Sylvia Doughty Fries is Director of the Office of Special Studies in the Office of the Administrator of the National Aeronautics and Space Administration (NASA). The Office of Special Studies provides executive staff and research support to the NASA Advisory Council, NASA's most senior continuous external advisory body. She had been a member of the NASA Advisory Council from 1981-1983, when she came to NASA to direct the history program, which has been in continuous existence since the agency was first established. From 1983 to 1990 Dr. Fries was NASA's Chief Historian and director of the History Division.
A native of Germany, Dr. Fries was raised and educated in Washington D.C. She received her bachelor's degree in English from Hollins College and her doctorate in the history of ideas from The Johns Hopkins University in 1969. She then pursued an academic career, teaching European and American cultural history at Vassar College, Southern Methodist University, and the University of Maine at Brono.

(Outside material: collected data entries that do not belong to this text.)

DFT results

Ti6AuAs2 (P-62m), (10-10) surface, 6.1 Å film | r2SCAN | γ_surf 1.97 J m-2
(110)-oriented tetragonal Ag4Cu surface (P4/mmm), 4.0 Å thick film | r2SCAN+D3(BJ) | γ_surf 1.41 J m-2
(100)-oriented tetragonal PdPtGe surface (P4/nmm), 7.7 Å thick film | MS-B86bl (remark: doubtful: it includes the strain energy of another functional's geometry) | γ_surf 1.35 J m-2
(110)-oriented tetragonal FeCoNi3 surface (I4mm), 6.9 Å thick film | PET-OMat-S (machine-learned potential) | γ_surf 2.46 J m-2
(110)-oriented monoclinic Pd2AuSn4 surface (C2/m), 7.5 Å thick film | r2SCAN | γ_surf 0.69 J m-2
(110)-oriented monoclinic Sr2Sn3O8 surface (C2/m), 16.7 Å thick film | HSE06 | γ_surf 1.02 J m-2
(11-20)-oriented rhombohedral CdZn4S2Se3 surface (R3m), 7.9 Å thick film | mBEEF (remark: doubtful: it includes the strain energy of another functional's geometry) | γ_surf 0.34 J m-2
(100)-oriented tetragonal Hf2Zn2Ga surface (P4/mbm), 12.8 Å thick film | SevenNet-l3i5 (machine-learned potential) | γ_surf 1.28 J m-2
Co2PtNi (I4/mmm), (100) surface, 3.6 Å film | HSE12s (remark: doubtful: it includes the strain energy of another functional's geometry) | γ_surf 1.45 J m-2
SrScHfPt2 (I-4m2), (100) surface, 6.8 Å film | r2SCAN | γ_surf 1.37 J m-2
(110)-oriented monoclinic In5S7 surface (C2/m), 10.8 Å thick film | HSE06 (remark: doubtful: it includes the strain energy of another functional's geometry) | γ_surf 0.30 J m-2
(11-20)-oriented rhombohedral TiNb3CN3 surface (R3m), 4.6 Å thick film | PET-MAD-S 1.6 (machine-learned potential) | γ_surf 2.89 J m-2
(11-20)-oriented rhombohedral Li2HCl surface (R-3m), 5.0 Å thick film | r2SCAN | γ_surf 0.43 J m-2
(11-20)-oriented trigonal NbW2AlN4 surface (P3m1), 7.5 Å thick film | r2SCAN+SOC (remark: doubtful: it includes the strain energy of another functional's geometry) | γ_surf 1.41 J m-2
(10-10)-oriented rhombohedral AuAlS2 surface (R-3m), 10.2 Å thick film | PET-OMat-S+D3(BJ) (machine-learned potential) | γ_surf 1.23 J m-2
(110)-oriented tetragonal Fe5PtPdNi3 surface (P4mm), 3.7 Å thick film | HSE06 (remark: doubtful: it includes the strain energy of another functional's geometry) | γ_surf 1.91 J m-2
BaRh2GeP (I4mm), (100) surface, 6.0 Å film | PBEsol | γ_surf 1.36 J m-2
(10-11)-oriented rhombohedral HfTi6Sn4 surface (R-3m), 14.3 Å thick film | HSE06 (remark: doubtful: it includes the strain energy of another functional's geometry) | γ_surf 1.75 J m-2
(100)-oriented orthorhombic Sr2Au2Al surface (Fdd2), 5.4 Å thick film | HSEsol (remark: doubtful: it includes the strain energy of another functional's geometry) | γ_surf 0.79 J m-2
(0001)-oriented trigonal SnNi2Se3 surface (P-3m1), 5.1 Å thick film | PBEsol | γ_surf 0.37 J m-2
(110)-oriented cubic BaZn surface (Pm-3m), 5.6 Å thick film | vdW-DF3-opt1 (remark: doubtful: it includes the strain energy of another functional's geometry) | γ_surf 0.56 J m-2
(110)-oriented tetragonal NiSe surface (P42/mnm), 9.1 Å thick film | PBEsol | γ_surf 1.29 J m-2
(11-20)-oriented trigonal TaVN surface (P3m1), 4.5 Å thick film | PBEsol | γ_surf 3.08 J m-2
AuCoS2 (R-3m), (10-10) surface, 4.8 Å film | PBEsol (remark: doubtful) | γ_surf 0.95 J m-2
(10-10)-oriented hexagonal BaAu5 surface (P6/mmm), 16.0 Å thick film | SevenNet-l3i5 (machine-learned potential) | γ_surf 0.60 J m-2
(10-10)-oriented trigonal Pt3SeTe5 surface (P31m), 6.0 Å thick film | PET-OMAD-S (machine-learned potential) | γ_surf 0.85 J m-2
(001)-oriented monoclinic Ba2Cu4Zn5 surface (C2/m), 6.2 Å thick film | r2SCAN | γ_surf 0.76 J m-2
(110)-oriented cubic NbNiSn surface (F-43m), 12.6 Å thick film | mBEEF (remark: doubtful: it includes the strain energy of another functional's geometry) | γ_surf 1.48 J m-2
(110)-oriented monoclinic SrAuBiSe3 surface (P21/m), 10.8 Å thick film | r2SCAN | γ_surf 0.59 J m-2
ScCu4P2 (R-3m), (11-20) surface, 5.9 Å film | LDA (remark: doubtful: it includes the strain energy of another functional's geometry) | γ_surf 1.75 J m-2
CaIr2B2 (Fddd), (010) surface, 4.6 Å film | PBEsol | γ_surf 2.01 J m-2
(100)-oriented orthorhombic WRh surface (Pmma), 13.2 Å thick film | PBEsol | γ_surf 2.79 J m-2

Meanwhile the focus of her research and writing evolved from 18th century ideas of urban life to the ideological origins of federal science and technology policy during the late 1960s. It was the later interest which led to her involvement with NASA, which began in 1978 when she was asked to serve on the NASA History Advisory Committee, a standing committee of the NASA Advisory Council. Her publications include The Urban Idea in Colonial America (1977) and "2001 to 1994: Political Environment and the Design of NASA's Space Station Systems," Technology ar~d Culture (July 1988), winner of the James Madison Prize of the Society for History in the Federal Government. Dr. Fries has prepared numerous historical background papers for the agency's management.